The firm Charles Horner of Halifax, named after its founder, the English jeweller Charles Horner (1837-96), produced a wide range of silver jewellery and ornaments bearing the distinctive Chester hallmark during much of the 20th century.
An Arts & Crafts silver and enamelled brooch, marked for Chester 1903, with a central bas-relief portrait and turquoise cabochon stones, is guided at £200-300 in the July 12-13 auction at Evesham saleroom Kingham & Orme.
This sparrow-beak milk jug, decorated with the ‘Waiting Chinaman’ pattern, was manufactured at the Caughley factory near Broseley in Shropshire in c.1780. Like many of Caughley’s designs, an identical version was first used at Worcester, a pioneer in the making of affordable sets of blue and white tableware towards the end of the 18th century.

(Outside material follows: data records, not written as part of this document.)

First-principles data

Fe₂O₅Te in P2₁/c, No. 14; r2SCAN+U; root-mean-square displacement of oxygen atoms along a at 298 K 0.081 Å; root-mean-square displacement of oxygen atoms along b at 298 K 0.084 Å; u_rms,∥c(O, 298 K) 0.084 Å
Sm2NiMnO6 in P21/c; r2SCAN+U; root-mean-square displacement of samarium atoms along a at 298 K 0.067 Å; root-mean-square displacement of samarium atoms along b at 298 K 0.065 Å; u_rms,∥c(Sm, 298 K) 0.065 Å; root-mean-square displacement of nickel atoms along a at 298 K 0.061 Å; root-mean-square displacement of nickel atoms along b at 298 K 0.061 Å; u_rms,∥c(Ni, 298 K) 0.059 Å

First-principles data

Crystal & Space group & System & Method & Atomic volume [Å³ per atom] \\
\hline
monoclinic Cu$_{2}$Na$_{4}$S$_{3}$ & C2/m & no spin & r2SCAN & 23 \\
NaAgAl2S4 & I-4 & - & HSEsol & 21 \\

DFT results

With N12, we obtain for orthorhombic ordered CsAu2As0.5P0.5 in Amm2 an average electron effective mass of 0.20 m₀. Calculations on trigonal O6 Sn1 Ti2 in P-31m with DFT (r2SCAN) yield an average electron effective mass of 0.85 m₀.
[derived from the RPA on formation and cohesion (on PBEsol's orbitals)] AuCu3-type Tl3Y in No. 221: compound formation energy per thallium atom in the random phase approximation = -0.39 eV
[derived from the RPA on formation and cohesion (on PBEsol's orbitals)] L12 LaTl3 in Pm-3m: compound formation energy per thallium atom in the random phase approximation = -0.53 eV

Computed values

formula	symmetry	measured	functional	E_f [eV/atom]
wurtzite indium monoantimonide	-	InSb (zincblende, F-43m): formation enthalpy = -30.5 kJ/mol (300 K)	r2SCAN+rVV10	-0.19
orthorhombic RuTi2O	Cmcm, no. 63	-	r2SCAN meta-GGA	-1.74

Calculations on a neutral N vacancy in Mg3MnN3 [P-3] (42-atom cell) with mTASK yield a net spin magnetisation per cell of 1 μB and a maximum local spin moment of 3.275 μB. Calculations on nitrogen incorporated on the oxygen sublattice (5-fold site) in ZnSr2TeO6 [C2/m, #12] (site fraction 1/24) with r2SCAN yield a net spin magnetisation per cell of 1 μB and a maximum local spin moment of 0.683 μB. With r2SCAN, we obtain for copper incorporated on the magnesium sublattice in AlMgNO [Pca21, #29] (site fraction 1/8) a net spin magnetisation per cell of 1 μB and a maximum local spin moment of 0.568 μB. With r²SCAN+rVV10, we obtain for a neutral sulfur vacancy (site 2 of 5) in MoW3S5Te3 [Pm, #6] (calculated in a cell of 24 atoms) (remark: doubtful) a net spin magnetisation per cell of 0.225 μB and a maximum local spin moment of 0.125 μB. Calculations on neutral antisite sodium on the tin sublattice in SnCdNa2O4 [P2/m, #10] (calculated in a cell of 32 atoms) with N12 yield a net spin magnetisation per cell of 3 μB and a maximum local spin moment of 0.414 μB. Calculations on a neutral cesium vacancy in CoPd2Cs2S4 [Fmmm, #69] (calculated in a cell of 36 atoms) with Hartree-Fock yield a net spin magnetisation per cell of 3 μB and a maximum local spin moment of 1.043 μB. Calculations on Ge substituting for P (next to 4 Al) in In3Al3N4P2 [P1] (1 in 4) with TM (remark: doubtful) yield a net spin magnetisation per cell of 0.437 μB and a maximum local spin moment of 0.070 μB. With LDA, we obtain for zinc incorporated on the gallium sublattice in H3GaNF3 [C2, #5] (site fraction 1/6) a net spin magnetisation per cell of 1 μB and a maximum local spin moment of 0.469 μB.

The 3½in (9cm) high piece is among 34 lots of Caughley soft-paste porcelain to be offered at Halls of Shrewsbury on July 17.
A 17th century British School portrait of a stony-faced unknown lady in a ruff on offer at Lyon & Turnbull on July 17 comes from the estate of the eminent Scottish historian Dr Nicholas Phillipson (1937-2018).
Phillipson, who is best known as the leading historian on the topic of the Scottish Enlightenment, purchased it in 1955.
The 6 x 5in (14 x 12cm) oil on board is estimated at £300-500 in the Paintings and Works of Art sale in Edinburgh.
Among the items up for auction at Catherine Southon in Surrey on July 17 is this Georgian-style Mappin & Webb tea set that was used during the 1958 production of My Fair Lady at the Theatre Royal.
The play famously starred Julie Andrews as Eliza Doolittle and Rex Harrison as Prof Henry Higgins. At the close of the production in 1964, when the silver-plated set was returned to Mappin & Webb, the vendor’s father, who worked for the company for 50 years, bought it for his family.
It comes with a letter of provenance on Mappin & Webb headed paper and a programme for the production.